Details on the event

01/09/2018

Astrophysics Talk

Exploring remote cluster outskirts and filaments

Matteo Angelinelli (DIFA - INAF OAS Bologna)

Tuesday 23/03/2021 @ 14:00, Sala IV piano Battiferro

Lead by gravity, Universe is self-organized in a spider web pattern. This peculiar structure is called "Cosmic Web". In the Universe, we identify knots, filaments and voids. The knots are the larger structures in the Universe, where galaxy clusters form, while filaments connect different knots and induce high-velocity mass accretions onto clusters. Using numerical simulations, I study small matter clumps that in-fall in galaxy clusters.
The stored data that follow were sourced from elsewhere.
## monoclinic SnSi3Ge3C (Cm, no. 8)
r2SCAN results
density: 4.588 g cm⁻³
average nearest-neighbor distance: 2.230 Å
a-axis lattice constant: 12.56 Å
b: 3.762 Å
c lattice constant: 6.730 Å
∠(a, c) of the conventional cell: 99.75 degrees

## orthorhombic AlMo (Pmma, no. 51)
PBEsol results
density: 6.816 g cm⁻³
average nearest-neighbor distance: 2.701 Å
a-axis lattice constant: 4.518 Å
b: 2.713 Å
c lattice constant: 4.888 Å
average nearest-neighbor distance at the 12-coordinate Al site: 2.771 Å

## Sr3As2 (P-3m1)
PBEsol results
density: 4.343 g cm⁻³
average nearest-neighbor distance: 3.130 Å
a-axis lattice constant: 5.206 Å
c lattice constant: 6.722 Å
average nearest-neighbor distance at the 8-coordinate As site: 3.245 Å

## Fr2LuAgBr6 (Fm-3m), -0.75% uniaxial strain along [110]
r2SCAN results
density: 5.698 g cm⁻³
average nearest-neighbor distance: 2.991 Å
minimum first-shell coordination distance d_min of Ag: 2.858 Å
distance from silver to the furthest atom in its first coordination sphere: 2.879 Å
average lateral strain: 0.239 %

## Hf3Sc5In (Imm2)
r2SCAN results
density: 6.987 g cm⁻³
average nearest-neighbor distance: 3.155 Å
a-axis lattice constant: 4.470 Å
b: 9.580 Å
c lattice constant: 9.712 Å
mean interatomic distance between scandium and its 12 nearest neighbouring atoms: 3.200 Å

## trigonal ordered Al0.5Ga0.5N (P3m1, no. 156), superlattice with 3/3 periodicity
r2SCAN results
density: 4.754 g cm⁻³
average nearest-neighbor distance: 1.909 Å
a-axis lattice constant: 3.145 Å
c lattice constant: 15.26 Å
mean interatomic distance between aluminum and its 4 nearest neighbouring atoms: 1.903 Å
mean interatomic distance between gallium and its 4 nearest neighbouring atoms: 1.937 Å

## HfAu4Zn3 (P4/mmm)
r2SCAN results
density: 14.46 g cm⁻³
average nearest-neighbor distance: 2.770 Å

## triclinic ordered MnAs1.5P2.5 (P1, no. 1)
r2SCAN results
density: 5.156 g cm⁻³
average nearest-neighbor distance: 2.271 Å
a-axis lattice constant: 5.256 Å
b: 5.985 Å
c lattice constant: 5.993 Å
mean interatomic distance between phosphorus and its 4 nearest neighbouring atoms: 2.305 Å

## orthorhombic germanium ditelluride (Pbcn, no. 60)
PBEsol results
density: 6.294 g cm⁻³
average nearest-neighbor distance: 2.876 Å
a-axis lattice constant: 5.924 Å
b: 7.495 Å
c lattice constant: 7.791 Å
average nearest-neighbor distance at the 3-coordinate Te site: 2.898 Å

## rhombohedral GaLuCO (R-3m, no. 166)
HSE06 results
density: 8.645 g cm⁻³
average nearest-neighbor distance: 2.079 Å
a-axis lattice constant: 3.410 Å
c lattice constant: 31.21 Å
average nearest-neighbor distance at the 6-coordinate Lu site: 2.358 Å

## antifluorite lithia, uniaxial strain ∥ [001]: +4.5%
r2SCAN results
density: 1.998 g cm⁻³
average nearest-neighbor distance: 2.006 Å
minimum first-shell coordination distance d_min of Li: 2.006 Å
distance from lithium to the furthest atom in its first coordination sphere: 2.006 Å
average lateral strain: -0.295 %
measured: unstrained Li2O (CaF2 type, Fm-3m): density = 2.013 g/cm³

## cubic NbScSr2O6 (Fm-3m, no. 225)
HSE06 results
density: 5.160 g cm⁻³
average nearest-neighbor distance: 2.156 Å
a-axis lattice constant: 8.075 Å
average nearest-neighbor distance at the 12-coordinate Sr site: 2.856 Å

## Rh2Ni2Mg3In (Fmmm)
r2SCAN results
density: 7.260 g cm⁻³
average nearest-neighbor distance: 2.655 Å
a-axis lattice constant: 6.257 Å
b: 8.579 Å
c lattice constant: 8.709 Å
mean interatomic distance between magnesium and its 8 nearest neighbouring atoms: 2.668 Å

## tetragonal Ag2BaS2 (I4_1/amd, no. 141)
HSE06 results
density: 5.105 g cm⁻³
average nearest-neighbor distance: 2.529 Å
a-axis lattice constant: 6.456 Å
c lattice constant: 13.03 Å
average nearest-neighbor distance at the 6-coordinate Ba site: 3.200 Å

## monoclinic Al2Ga2TeSe5 (Cm, no. 8)
r²SCAN+D3(BJ) results
density: 4.967 g cm⁻³
average nearest-neighbor distance: 2.454 Å
a-axis lattice constant: 19.75 Å
b: 3.841 Å
c lattice constant: 6.321 Å
∠(a, c) of the conventional cell: 93.19 degrees

## tetragonal In2S2Se (I4_1md, no. 109)
r2SCAN results
density: 3.961 g cm⁻³
average nearest-neighbor distance: 2.489 Å
a-axis lattice constant: 7.402 Å
c lattice constant: 11.41 Å
mean interatomic distance between selenium and its 2 nearest neighbouring atoms: 2.531 Å

## tetragonal NbRb2F4 (I4/mmm, no. 139)
PBEsol results
density: 4.457 g cm⁻³
average nearest-neighbor distance: 2.326 Å
a-axis lattice constant: 4.250 Å
c lattice constant: 14.02 Å
average nearest-neighbor distance at the 9-coordinate Rb site: 2.959 Å

## NaN3 (C2/m)
r2SCAN results
density: 1.957 g cm⁻³
average nearest-neighbor distance: 1.493 Å
a-axis lattice constant: 6.085 Å
b: 3.629 Å
c lattice constant: 5.176 Å
∠(a, c) of the conventional cell: 105.1 degrees
measured: a = 6.211, b = 3.658, c = 5.323 Å (on the paper's own axes); NaN3 (F5_1, trigonal, R-3m): density = 1.846 g/cm³

## FrRbKNaOBr2 (Imm2)
r2SCAN results
density: 3.958 g cm⁻³
average nearest-neighbor distance: 2.811 Å
a-axis lattice constant: 4.636 Å
b: 5.459 Å
c lattice constant: 18.12 Å
mean interatomic distance between potassium and its 2 nearest neighbouring atoms: 2.730 Å

## tetragonal Pd3AgCa8 (P422, no. 89)
r2SCAN results
density: 3.638 g cm⁻³
average nearest-neighbor distance: 3.070 Å
a-axis lattice constant: 7.182 Å
c lattice constant: 6.619 Å
average nearest-neighbor distance at the 10-coordinate Pd site: 3.132 Å

## orthorhombic Ag5Ir (Cmmm, no. 65)
r2SCAN results
density: 12.17 g cm⁻³
average nearest-neighbor distance: 2.820 Å
a-axis lattice constant: 4.124 Å
b: 12.05 Å
c lattice constant: 4.015 Å
average nearest-neighbor distance at the 12-coordinate Ir site: 2.852 Å

## GeAs2 (Pa-3)
r2SCAN results
density: 5.919 g cm⁻³
average nearest-neighbor distance: 2.468 Å
a-axis lattice constant: 6.297 Å
mean distance between the As site and its first-shell neighbors: 2.378 Å

## orthorhombic Zr3SiSe (Cmcm, no. 63)
r2SCAN results
density: 6.079 g cm⁻³
average nearest-neighbor distance: 2.633 Å
a-axis lattice constant: 3.668 Å
b: 12.45 Å
c lattice constant: 9.113 Å
average nearest-neighbor distance at the 6-coordinate Se site: 2.660 Å

## cubic BiAgMgBa (F-43m, no. 216)
r2SCAN results
density: 6.648 g cm⁻³
average nearest-neighbor distance: 3.386 Å
a-axis lattice constant: 7.819 Å
average nearest-neighbor distance at the 8-coordinate Mg site: 3.386 Å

Understanding how these clumps interact with the surrounding medium may help assess how galaxy clusters evolve through cosmic time, as well as suggest how to detect filaments in X-rays, nowadays invisible. Indeed, using current X-ray telescopes, we observe only greater and brighter clumps, but to completely understand the physics behind them, we need more sophisticated instruments. For this reason, I simulate what ATHENA, ESA mission which will fly in the 2030s, will observe around galaxy clusters. The evolution of galaxy clusters is a key ingredient of our cosmological paradigm and, assessing the physics mechanism which regulates this evolution helps us to understand how the Universe evolved.